Start of SELECTED PASSAGE

As a person who has been daily-driving Linux for about five years now, I am understandably excited for the upcoming Steam Deck and what it means for gaming on Linux in general. I just want to have some place to collect my thoughts so I could easily share what I thought of it.
Caveats
Every opinion has bias; mine is no different. You may want to know:
- I run (Arch) Linux (btw).
- While I have a “gaming PC”, it is quite old and less powerful than the Steam Deck.
- I am a heavy Steam Controller user, and especially love the touchpads.
- I own a Switch.
- I spend my gaming time roughly equally between my Switch, my desktop, and my laptop.
- My game interests fall almost entirely within two genres: Strategy and Platforming.
My Thoughts
Hardware
My current desktop has a FX-6300 and an HD 6970. In games which do run, I am usually CPU-bottlenecked. However, newer games simply don’t work or have corrupted graphics due to my card’s age.

End of SELECTED PASSAGE

Using the text on the Steam Deck and Linux gaming, answer these short questions.
1. For about how many years has the writer been daily-driving Linux?
2. Which two genres cover almost all of the writer's game interests?
3. What does the writer's current desktop have, according to the "Hardware" part?

Start of EXERCISE DATA

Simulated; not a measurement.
{"formula": "Nb3SeBr3Cl4", "space_group": "P3m1", "property": "band gap", "method": {"name": "HSE06, without phonons or spin–orbit coupling, but for the values that name the coupling", "program": "dft", "known_error": "We have no test on such crystals, and in our tests on other compounds of early transition metals HSE06 was usually wider than the measured gap, mostly an edge of absorption, by 0.4 to 1.0 eV."}, "structure": {"cell": {"a": 6.987, "c": 6.278}, "sites": [["Nb", "3d", 0.1367, 0.8633, 0], ["Se", "1a", 0, 0, 0.3], ["Br", "3d", 0.5022, 0.4978, 0.2331], ["Cl", "1b", "1/3", "2/3", 0.7935], ["Cl", "3d", 0.8334, 0.1666, 0.7525]], "relaxed_in": "r²SCAN+rVV10", "starting_structure": "a calculated one from the Open Quantum Materials Database"}, "values": {"band_gap_eV": 1.67, "gap_type": "direct", "valence_top_at": "M", "conduction_bottom_at": "M", "least_direct_gap_eV": 1.67, "band_gap_with_spin_orbit_eV": 1.67}, "ground_state": {"method": "r²SCAN+rVV10", "program": "dft", "energy_above_hull_meV_per_atom": 3, "band_gap_eV": 0.99, "magnetic_order": "none"}, "notes_on_the_results": {"notes": ["Spin–orbit coupling doesn't change the gap in r²SCAN on this structure, and so is taken not to change HSE06's."]}, "run_times": {"this_property": ["HSE06 single point with band energies (11 atoms, 80 k-points, bands at 5 k-points): 31 s on 16 vCPUs (AMD EPYC).", "r²SCAN single point, 2 runs (11 atoms): 6 s (48 k-points) and 9 s (162 k-points) on 4 vCPUs (AMD EPYC).", "r²SCAN single point with band energies, 3 runs (11 atoms, 48 k-points): from 12 s (bands at 60 k-points) to 30 s (bands at 56 k-points) on 4 vCPUs, summing to 68 s.", "r²SCAN+SOC single point with band energies (11 atoms, 48 k-points, with a search for the band edges over many further k-points): 19 s on 16 vCPUs (AMD EPYC).", "Together these used 19 vCPU-minutes.", "Of these, the runs added for a study of the band edges with spin–orbit coupling (methods run: r²SCAN, r²SCAN+SOC) used 11 vCPU-minutes.", "A calculation may also rest on runs that weren't added for it."]}}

End of EXERCISE DATA

RESULT —
1. About five years.
2. Strategy and Platforming.
3. An FX-6300 and an HD 6970.